Really Simple Syndication (RSS) is a lightweight format for publishing content. Blogs and other web sites will often publish RSS feeds to allow regular readers to receive updates without having to visit each site individually. The content of the RSS feed is often the same content that is on the website, but in the simpler structure without navigation links, headers, etc.
Reading RSS feeds
RSS readers are software that will load [usually] many RSS feeds for you into a single interface. Rather than visiting many sites to see what is new, you just look at your reader and get the latest updates from all sites whose feeds you are subscribed to. Watch the video above from Common Craft for a nice overview of RSS and reading it.
Other ways to read/use RSS feeds
- Segue can have an RSS feed displayed on a page using the 'RSS' type content block.
Creating RSS feeds
Most blogging tools will generate RSS feeds of recent posts, sometimes with a separate feed for comments. Many other web-based tools will generate feeds with a variety of information
- Movable Type will create an RSS feed for each post. For comments?
- Segue will create an RSS feed for every publicly viewable page as well as for comments.

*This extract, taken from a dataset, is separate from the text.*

0.3343, 0.0016, 0.5519], ["Ga", 0.1664, 0.1649, 0.5516], ["Ga", 0.3347, 0.4988, 0.5502], ["Ga", 0.5006, 0.8355, 0.5497], ["Ga", 0.4993, 0.3333, 0.5515], ["Ga", 0.668, 0.6653, 0.5504], ["Ga", 0.836, 0.0041, 0.5504], ["Ga", 0.6683, 0.1677, 0.5515], ["Ga", 0.8334, 0.4984, 0.5515], ["Ga", 0.0005, 0.8339, 0.5511], ["Ga", 0.0005, 0.3347, 0.5516], ["N", 0.0, 0.5, 0.5373], ["N", 0.1667, 0.8333, 0.5373], ["N", 0.0, 0.0, 0.5373], ["N", 0.1667, 0.3333, 0.5373], ["N", 0.3333, 0.6667, 0.5373], ["N", 0.3333, 0.1667, 0.5373], ["N", 0.5, 0.5, 0.5373], ["N", 0.6667, 0.8333, 0.5373], ["N", 0.5, 0.0, 0.5373], ["N", 0.6667, 0.3333, 0.5373], ["N", 0.8333, 0.6667, 0.5373], ["N", 0.8333, 0.1667, 0.5373], ["Ga", 0.0, 0.5, 0.495], ["Ga", 0.1667, 0.8333, 0.495], ["Ga", 0.0, 0.0, 0.495], ["Ga", 0.1667, 0.3333, 0.495], ["Ga", 0.3333, 0.6667, 0.495], ["Ga", 0.3333, 0.1667, 0.495], ["Ga", 0.5, 0.5, 0.495], ["Ga", 0.6667, 0.8333, 0.495], ["Ga", 0.5, 0.0, 0.495], ["Ga", 0.6667, 0.3333, 0.495], ["Ga", 0.8333, 0.6667, 0.495], ["Ga", 0.8333, 0.1667, 0.495], ["N", 0.1667, 0.6667, 0.4811], ["N", 0.3333, 1.0, 0.4811], ["N", 0.1667, 0.1667, 0.4811], ["N", 0.3333, 0.5, 0.4811], ["N", 0.5, 0.8333, 0.4811], ["N", 0.5, 0.3333, 0.4811], ["N", 0.6667, 0.6667, 0.4811], ["N", 0.8333, 1.0, 0.4811], ["N", 0.6667, 0.1667, 0.4811], ["N", 0.8333, 0.5, 0.4811], ["N", 0.0, 0.8333, 0.4811], ["N", 1.0, 0.3333, 0.4811], ["Ga", 0.1667, 0.6667, 0.4387], ["Ga", 0.3333, 1.0, 0.4387], ["Ga", 0.1667, 0.1667, 0.4387], ["Ga", 0.3333, 0.5, 0.4387], ["Ga", 0.5, 0.8333, 0.4387], ["Ga", 0.5, 0.3333, 0.4387], ["Ga", 0.6667, 0.6667, 0.4387], ["Ga", 0.8333, 1.0, 0.4387], ["Ga", 0.6667, 0.1667, 0.4387], ["Ga", 0.8333, 0.5, 0.4387], ["Ga", 0.0, 0.8333, 0.4387], ["Ga", 1.0, 0.3333, 0.4387], ["N", 0.0, 0.5, 0.4249], ["N", 0.1667, 0.8333, 0.4249], ["N", 0.0, 0.0, 0.4249], ["N", 0.1667, 0.3333, 0.4249], ["N", 0.3333, 0.6667, 0.4249], ["N", 0.3333, 0.1667, 0.4249], ["N", 0.5, 0.5, 0.4249], ["N", 0.6667, 0.8333, 0.4249], ["N", 0.5, 0.0, 0.4249], ["N", 0.6667, 0.3333, 0.4249], ["N", 0.8333, 0.6667, 0.4249], ["N", 0.8333, 0.1667, 0.4249], ["Ga", 0.0, 0.5, 0.3825], ["Ga", 0.1667, 0.8333, 0.3825], ["Ga", 0.0, 0.0, 0.3825], ["Ga", 0.1667, 0.3333, 0.3825], ["Ga", 0.3333, 0.6667, 0.3825], ["Ga", 0.3333, 0.1667, 0.3825], ["Ga", 0.5, 0.5, 0.3825], ["Ga", 0.6667, 0.8333, 0.3825], ["Ga", 0.5, 0.0, 0.3825], ["Ga", 0.6667, 0.3333, 0.3825], ["Ga", 0.8333, 0.6667, 0.3825], ["Ga", 0.8333, 0.1667, 0.3825], ["N", 0.1667, 0.6667, 0.3687], ["N", 0.3333, 1.0, 0.3687], ["N", 0.1667, 0.1667, 0.3687], ["N", 0.3333, 0.5, 0.3687], ["N", 0.5, 0.8333, 0.3687], ["N", 0.5, 0.3333, 0.3687], ["N", 0.6667, 0.6667, 0.3687], ["N", 0.8333, 1.0, 0.3687], ["N", 0.6667, 0.1667, 0.3687], ["N", 0.8333, 0.5, 0.3687], ["N", 0.0, 0.8333, 0.3687], ["N", 1.0, 0.3333, 0.3687], ["H", 0.3333, 1.0, 0.3466], ["H", 0.1667, 0.1667, 0.3466], ["H", 0.3333, 0.5, 0.3466], ["H", 0.5, 0.8333, 0.3466], ["H", 0.6667, 0.6667, 0.3466], ["H", 0.6667, 0.1667, 0.3466], ["H", 0.8333, 0.5, 0.3466], ["H", 0.0, 0.8333, 0.3466], ["H", 1.0, 0.3333, 0.3466], ["Ga", 0.9984, 0.4891, 0.0022], ["Ga", 0.1715, 0.8396, 0.0017], ["Ga", 0.9964, 0.9937, 0.0009], ["Ga", 0.1605, 0.3272, 0.9996], ["Ga", 0.3276, 0.6641, 0.9954], ["Ga", 0.3307, 0.1629, 0.0015], ["Ga", 0.5018, 0.4997, 0.0], ["Ga", 0.6647, 0.8302, 0.9994], ["Ga", 0.4999, 0.9954, 0.9989], ["Ga", 0.6609, 0.3273, 0.0002], ["Ga", 0.8479, 0.6618, 0.0005], ["Ga", 0.8271, 0.163, 0.0016], ["N", 0.1642, 0.6644, 0.013], ["N", 0.3386, 0.0014, 0.015], ["N", 0.1633, 0.1627, 0.0141], ["N", 0.3313, 0.499, 0.0117], ["N", 0.4956, 0.8258, 0.0126], ["N", 0.4974, 0.3325, 0.0142], ["N", 0.6742, 0.6652, 0.0121], ["N", 0.8296, 0.9957, 0.014], ["N", 0.6607, 0.1621, 0.0148], ["N", 0.8311, 0.4902, 0.0145], ["N", 0.002, 0.8318, 0.0153], ["N", 0.9978, 0.3248, 0.0155], ["Ga", 0.1673, 0.6667, 0.0557], ["Ga", 0.3349, 0.0005, 0.0567], ["Ga", 0.1662, 0.1663, 0.0562], ["Ga", 0.3329, 0.5006, 0.0551], ["Ga", 0.4988, 0.832, 0.0553], ["Ga", 0.5, 0.3335, 0.0563], ["Ga", 0.6682, 0.667, 0.0555], ["Ga", 0.8328, 0.9994, 0.0562], ["Ga", 0.6654, 0.1658, 0.0564], ["Ga", 0.8327, 0.4984, 0.0565], ["Ga", 0.0003, 0.8332, 0.0569], ["Ga", 0.0, 0.332, 0.057], ["N", 0.0, 0.5, 0.0701], ["N", 0.1667, 0.8333, 0.0701], ["N", 0.0, 0.0, 0.0701], ["N", 0.1667, 0.3333, 0.0701], ["N", 0.3333, 0.6667, 0.0701], ["N", 0.3333, 0.1667, 0.0701], ["N", 0.5, 0.5, 0.0701], ["N", 0.6667, 0.8333, 0.0701], ["N", 0.5, 0.0, 0.0701], ["N", 0.6667, 0.3333, 0.0701], ["N", 0.8333, 0.6667, 0.0701], ["N", 0.8333, 0.1667, 0.0701], ["Ga", 0.0, 0.5, 0.1125], ["Ga", 0.1667, 0.8333, 0.1125], ["Ga", 0.0, 0.0, 0.1125], ["Ga", 0.1667, 0.3333, 0.1125], ["Ga", 0.3333, 0.6667, 0.1125], ["Ga", 0.3333, 0.1667, 0.1125], ["Ga", 0.5, 0.5, 0.1125], ["Ga", 0.6667, 0.8333, 0.1125], ["Ga", 0.5, 0.0, 0.1125], ["Ga", 0.6667, 0.3333, 0.1125], ["Ga", 0.8333, 0.6667, 0.1125], ["Ga", 0.8333, 0.1667, 0.1125], ["N", 0.1667, 0.6667, 0.1263], ["N", 0.3333, 1.0, 0.1263], ["N", 0.1667, 0.1667, 0.1263], ["N", 0.3333, 0.5, 0.1263], ["N", 0.5, 0.8333, 0.1263], ["N", 0.5, 0.3333, 0.1263], ["N", 0.6667, 0.6667, 0.1263], ["N", 0.8333, 1.0, 0.1263], ["N", 0.6667, 0.1667, 0.1263], ["N", 0.8333, 0.5, 0.1263], ["N", 0.0, 0.8333, 0.1263], ["N", 1.0, 0.3333, 0.1263], ["Ga", 0.1667, 0.6667, 0.1687], ["Ga", 0.3333, 1.0, 0.1687], ["Ga", 0.1667, 0.1667, 0.1687], ["Ga", 0.3333, 0.5, 0.1687], ["Ga", 0.5, 0.8333, 0.1687], ["Ga", 0.5, 0.3333, 0.1687], ["Ga", 0.6667, 0.6667, 0.1687], ["Ga", 0.8333, 1.0, 0.1687], ["Ga", 0.6667, 0.1667, 0.1687], ["Ga", 0.8333, 0.5, 0.1687], ["Ga", 0.0, 0.8333, 0.1687], ["Ga", 1.0, 0.3333, 0.1687], ["N", 0.0, 0.5, 0.1825], ["N", 0.1667, 0.8333, 0.1825], ["N", 0.0, 0.0, 0.1825], ["N", 0.1667, 0.3333, 0.1825], ["N", 0.3333, 0.6667, 0.1825], ["N", 0.3333, 0.1667, 0.1825], ["N", 0.5, 0.5, 0.1825], ["N", 0.6667, 0.8333, 0.1825], ["N", 0.5, 0.0, 0.1825], ["N", 0.6667, 0.3333, 0.1825], ["N", 0.8333, 0.6667, 0.1825], ["N", 0.8333, 0.1667, 0.1825], ["Ga", 0.0, 0.5, 0.2249], ["Ga", 0.1667, 0.8333, 0.2249], ["Ga", 0.0, 0.0, 0.2249],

- MediaWiki creates feeds of changes to new pages and recent changes to pages.
Transforming RSS feeds
Yahoo! Pipes is a service that allows you to take a series of inputs and filter them, reformat them, and/or combine them into a new output feed. Often the inputs are RSS feeds, but they can also be search results, CSV files, Flickr image searches, or other data.
For example, this pipe will give you a feed of recent changes to this wiki with a particular user's changes filtered out. You can use this to monitor changes without being bombarded with a list of your own edits (that you are obviously aware of).